Historically, the first big toll on Margaritifera was the trade in pearls, made when a mussel seals in glowing nacre not a grain of sand but an invasive, parasitic fluke. This happens in perhaps one in 100 mussels, so that huge numbers may be sacrificed for a single saleable pearl, their shells left heaped on the bank. Outlawed across both islands, this illegal pillage persists, so that the exact whereabouts of mussel colonies is kept as secret as possible – even from devious inquiries under the Freedom of Information Act.

Arterial river drainage in the 20th century wrought brutal river havoc before its ecological damage was appreciated. Today, the OPW continues its work, but knowing its impacts and putting some of the boulders back.

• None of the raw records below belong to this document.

Compound & Symmetry & System & Functional & Result \\
\hline
intermetallic Au2InSn & - & (11-20)-oriented slab, around 8 Å in thickness, indices relative to the ordered structure's axes, outermost In exchanged for Bi & HSE03 & average DOS within approximately ±0.2 eV of the Fermi level 0.380 states/eV per atom \\
orthorhombic HfV2P (hafnium vanadium phosphide) & Cmcm & (100) face, film thickness 5.0 Å & r2SCAN & average DOS within approximately ±0.2 eV of the Fermi level 1.012 states/eV per atom \\
WPtAu & P4/nmm & (101) surface, 8.1 Å film & optB88-vdW & average DOS within approximately ±0.2 eV of the Fermi level 0.634 states/eV per atom \\
monoclinic intermetallic La3Ag2Al4 & C2/m & - & PBEsol & average DOS within approximately ±0.2 eV of the Fermi level 0.679 states/eV per atom \\
tetragonal intermetallic RhCoNiAl3(110) & P4mm & film thickness 8.2 Å & PBEsol & average DOS within approximately ±0.2 eV of the Fermi level 0.474 states/eV per atom; degree of spin polarisation around E_F -2.60 %; largest local spin magnetic moment μ_spin 0.173 Bohr magnetons \\
tetragonal intermetallic CaY2Zn2(101) & P4/mbm & film thickness 11.8 Å & HSE06 & average DOS within approximately ±0.2 eV of the Fermi level 0.848 states/eV per atom \\
hexagonal intermetallic MoRu2Co(11-20) & P-6m2 & film thickness 6.7 Å & PBEsol & average DOS within approximately ±0.2 eV of the Fermi level 1.145 states/eV per atom; degree of spin polarisation around E_F -22.36 %; largest local spin magnetic moment μ_spin 1.716 Bohr magnetons \\
orthorhombic intermetallic Hf4RhPd(100) & Cmmm & film thickness 9.2 Å & r2SCAN+SOC & average DOS within approximately ±0.2 eV of the Fermi level 0.712 states/eV per atom \\
rhombohedral CaLa2P (calcium lanthanum phosphide) & R-3m & (11-20) face, film thickness 6.0 Å & HISS+SOC & average DOS within approximately ±0.2 eV of the Fermi level 1.167 states/eV per atom \\
In4GeS3 & I4/mmm & - & BEEF-vdW & average DOS within approximately ±0.2 eV of the Fermi level 0.261 states/eV per atom \\
intermetallic Sr2Zn6Ga3 & - & (10-10)-oriented slab, film thickness ~13 Å, plane indexed on the ordered lattice & PBEsol & average DOS within approximately ±0.2 eV of the Fermi level 0.428 states/eV per atom \\
rutile chromium dioxide & P42/mnm & - & rev-vdW-DF2+U & average DOS within approximately ±0.2 eV of the Fermi level 0.139 states/eV per atom; degree of spin polarisation around E_F 100 %; largest local spin magnetic moment μ_spin 2.423 Bohr magnetons \\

DFT results

We ran RPBE//rev-vdW-DF2 on the reaction RuCp2* → Ru(Cp)* + (Cp)* on Ru(0001) precovered with 10.1 H per nm² (slab area 1.59 × 10⁻¹⁴ cm² per cell) (remark: the search may have missed a lower arrangement of the layer; DFT didn't follow the whole path; the reactant is unbound in this method, so this means little) and found that its transition-state energy relative to the adsorbed reactant is 1.62 eV.
When breakdown of CH3CO already adsorbed on iridium (111) into CH3* and CO* is calculated with RPBE//rev-vdW-DF2, the transition-state energy relative to the adsorbed reactant is 1.35 eV.
We ran r²SCAN+rVV10//rev-vdW-DF2 on Mo(NH)Cl3* dissociation to MoCl3* + NH* on β-Mo2N(001) (Mo/N termination) (remark: the same calculation in rev-vdW-DF2 missed its lab check; the program warned about an electronic state; a much lower path may exist) and found that its transition-state energy relative to the adsorbed reactant is 1.35 eV.
We ran RPBE//rev-vdW-DF2 on the reaction Al(CH3)3* → Al(CH3)2* + CH3* on Al/Ni-terminated NiAl(110) and found that its transition-state energy relative to the adsorbed reactant is 0.19 eV and its ETS − E(gas-phase reactant) is 0.24 eV.
When *SiH3N(CH3)2 → *SiH2N(CH3)2 + *H over Mo(110) is calculated with r²SCAN+rVV10//rev-vdW-DF2 (remark: the same calculation in rev-vdW-DF2 missed its lab check; it probably has a faster way to split), the transition-state energy relative to the adsorbed reactant is 0.04 eV and the ETS − E(gas-phase reactant) is -3.30 eV.
We ran rev-vdW-DF2 on *CH3 → *CH2 + *H over Cu(111) (remark: this method missed its lab check) and found that its transition-state energy relative to the adsorbed reactant is 1.39 eV.
When *CFO → *CO + *F over Rh(111) is calculated with rev-vdW-DF2 (remark: this method missed its lab check; the saddle is mainly another motion than the bond's breaking), the transition-state energy relative to the adsorbed reactant is 0.27 eV.
We ran RPBE//rev-vdW-DF2 on bond scission in adsorbed SiClF3 yielding SiClF2* + F* on the Ni/Si termination of NiSi(010) (Miller indices for b < a < c) (remark: the reactant is unbound in this method, so this means little) and found that its transition-state energy relative to the adsorbed reactant is 1.04 eV.
We ran RPBE//rev-vdW-DF2 on the reaction SiI2N(CH3)2* → N(CH3)2* + SiI2* on Si-terminated C54-TiSi2(111) and found that its transition-state energy relative to the adsorbed reactant is 0.46 eV.
We ran optB88-vdW//rev-vdW-DF2 on the decomposition of adsorbed Ir(CH3C(O)CHC(CH2)O)(CO)2 to adsorbed Ir(CO)2 and CH3C(O)CHC(CH2)O species on the Al/Ir-terminated (110) surface of IrAl (remark: the same calculation in rev-vdW-DF2 missed its lab check) and found that its transition-state energy relative to the adsorbed reactant is 1.03 eV.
Computed values

We ran HSE on half-Heusler TiNiSn and found that its aggregate shear modulus is 77.0 GPa, its E (polycrystalline average) is 195 GPa, its orientation-averaged Poisson's ratio is 0.269, its C11 is 248 GPa, its C12 is 88.0 GPa and its C13 is 88.0 GPa. When it is measured, the shear modulus is 67.5 GPa (half-Heusler, isotropic polycrystal, printed as c44, RUS), the Young's modulus is 171.6 GPa and the Poisson's ratio is 0.271 (half-Heusler, polycrystal, RUS). We ran r²SCAN on Mn3Si (Fm-3m) and found that its cohesive energy (E_c) is 3.79 eV atom⁻¹. When Zn3In2S6 (No. 156) is calculated with vdW-DF3-opt2, the average volume per atom is 21.6 Å³ per atom. In the lab, it shows a volume of 22.29 Å³/atom (diffraction). We ran B3LYP on SrAl2O4 (No. 4) and found that its calculated E_g is 6.16 eV. In experiments on it, the band gap is 6.5 eV. When beta-Bi2Mo2O9 is calculated with revTPSS, the a-axis length is 11.879 Å, the b is 10.860 Å, the unit-cell edge length c is 16.827 Å and the ∠(a, c) is 134.51 °. We ran r²SCAN0 on Rh2Si (Pnma) and found that its net spin moment is 0.18 μ_B/atom. We ran r²SCAN0 on antifluorite Na2Se and found that its enthalpy of formation is -1.32 eV atom⁻¹. Experiment gives it a formation enthalpy of -343 kJ/mol (cubic, 298 K). We ran GGA-PBE on PtSe2 (No. 164) (remark: it relaxed far from the starting structure; the highest polar mode's) and found that its frequency of the q = 0 transverse optical mode is 222 cm^-1. When spinel Fe2GeO4 (geometry optimized at the r²SCAN+U level) is calculated with PBE0, the calculated E_g is 2.89 eV. As measured, it has an optical gap of 2.3 eV (spinel, single crystal, approximate, optical absorption edge). We ran PBE0 on Mo2N (I41/amd) and found that its net spin moment is 0.00 μ_B/atom. When RbCuZrS3 (No. 63) is calculated with BLYP, the calculated E_g (direct) is 0.70 eV. In the lab, it shows a band gap of 1.44 eV (diffuse reflectance). We ran rVV10 on Sc5Pb3 (No. 193) and found that its average volume per atom is 24.8 Å³ per atom. When it is measured, the volume is 23.90 Å³/atom (diffraction). We ran HSE on WAl4 (Cm) and found that its a-axis length is 5.238 Å, its b is 17.730 Å, its unit-cell edge length c is 5.214 Å and its ∠(a, c) is 99.95 °. When Sc5Si3 (No. 193) is calculated with r²SCAN, the a-axis length is 7.886 Å and the unit-cell edge length c is 5.835 Å. Measurements on it find a = 7.861, c = 5.812 Å (cell quoted from ICSD entry 23932). We ran GGA-PBEsol on orthorhombic SiSe2 and found that its average volume per atom is 28.6 Å³ per atom. Experiment gives it a volume of 28.25 Å³/atom (diffraction). When CaV2O6 (No. 12) is calculated with vdW-DF3-opt2, the calculated E_g is 2.74 eV.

## Cs2PbCl2Br2 in I4/mmm
r2SCAN meta-GGA results
lowest optical phonon frequency at Γ (imaginary shown as negative): 28.89 cm-1
direction-averaged optical dielectric constant: 3.106
mean long-wavelength refractive index: 1.762

## MgNb2Si2 in P4/mbm
BLYP results
average volume per atom: 17 Å³/atom

## Zr2Se in P-3m1, same cell size and shape as Zr2S
GGA-PBEsol results
lowest optical phonon frequency at Γ (imaginary shown as negative): 150.9 cm-1

## ZrNb2CN2 in I4/mmm
r2SCAN meta-GGA results
ΔE_f: -1.1 eV/atom

## CuAg7P4 in P-43m
HSE06 hybrid DFT results
ΔE_f: 0.2 eV/atom

## ScInSe2 in P6_3/mmc
r²SCAN-L results
calculated direct gap E_g,dir: 1.092 eV

## Sc6Co4NiPd in I4/mmm
PBEsol+SOC results
magnetization M: 0.1 μB per atom

## ordered Sr1.5Ca0.5NF in R-3m
PET-MAD-S 1.6 (machine-learned potential) results
Debye temperature (elastic): 390.3 K

## ordered Cs1.5Na0.5Mo0.5W0.5O4 in P3m1
DD-RSH-CAM results
calculated energy gap: 8.9 eV

## Ti2C in P-3m1
PBEsol+DMFT results
largest long-lived d-shell local moment in the paramagnetic state: 0.088 μ_B
largest instantaneous d-shell moment m_inst: 1.560 μ_B
mass enhancement m*/m: 1.131

## cubic perovskite CsYbCl3 in Pm-3m
SG4 results
average volume per atom: 30 Å³/atom

## Ta8Co3Si in P422
HSE06 hybrid DFT results
calculated energy gap: 0.0 eV

## ZrCu2In in Fm-3m, at 2 GPa
PET-OMAD-S (machine-learned potential) results
average volume per atom: 16 Å³/atom
observed: ZrCu2In (Fm-3m) at ambient pressure: volume = 16.15 Å³/atom (diffraction)

## La2PtNiB2N2 in P-4m2
DFT-LDA results
average DOS within approximately ±0.2 eV of the Fermi level: 0.392 states/eV per atom

## HfSiP2 in Pm
HSE06 hybrid DFT results
average DOS within approximately ±0.2 eV of the Fermi level: 0.021 states/eV per atom

## CdAl2Te4 in P-42m
r2SCAN meta-GGA results
ΔE_f: -0.6 eV/atom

{"formula": "Ge2 Hf1 O8 Si1", "sg": "P2/m", "xc": "mBJ", "calculated smallest direct gap [eV]": 3.670}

First-principles data

| formula | case | functional | remark | result |
|---|---|---|---|---|
| an O vacancy holding one H in amorphous InGaZnO4 of low density (4.75 g/cm³) | mean over sites | r²SCAN | a learned potential made the glass; not checked against measurements; leaves out levels buried in the valence band, so may be too shallow; some of its traps are shallow in r2SCAN, and may ionise in a larger cell | occupied defect Kohn–Sham eigenvalue relative to the CBM, charge -1 -0.23 eV |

Coillte, too, tries to buffer mussel rivers from the impact of silt, phosphate fertilizer and piles of decaying brash with drainage traps and wider bank margins.

Pioneers in saving Margaritifera are Donegal County Council, in partnership with the Northern Ireland Environment Agency. With as much as 3.5 tonnes of silt a year eroding into rivers from a square kilometre of grazed land, they are working on better livestock management. At Derryveigh, on Coillte land, trials of selective felling may offer the alternative to clear- felling. In Co Tyrone, too, new methods will check the flow of silt from forestry operations – this a millennium on from the time when freshwater pearls from Tyrone were sent to adorn His Grace, the Archbishop of Canterbury, in 1094.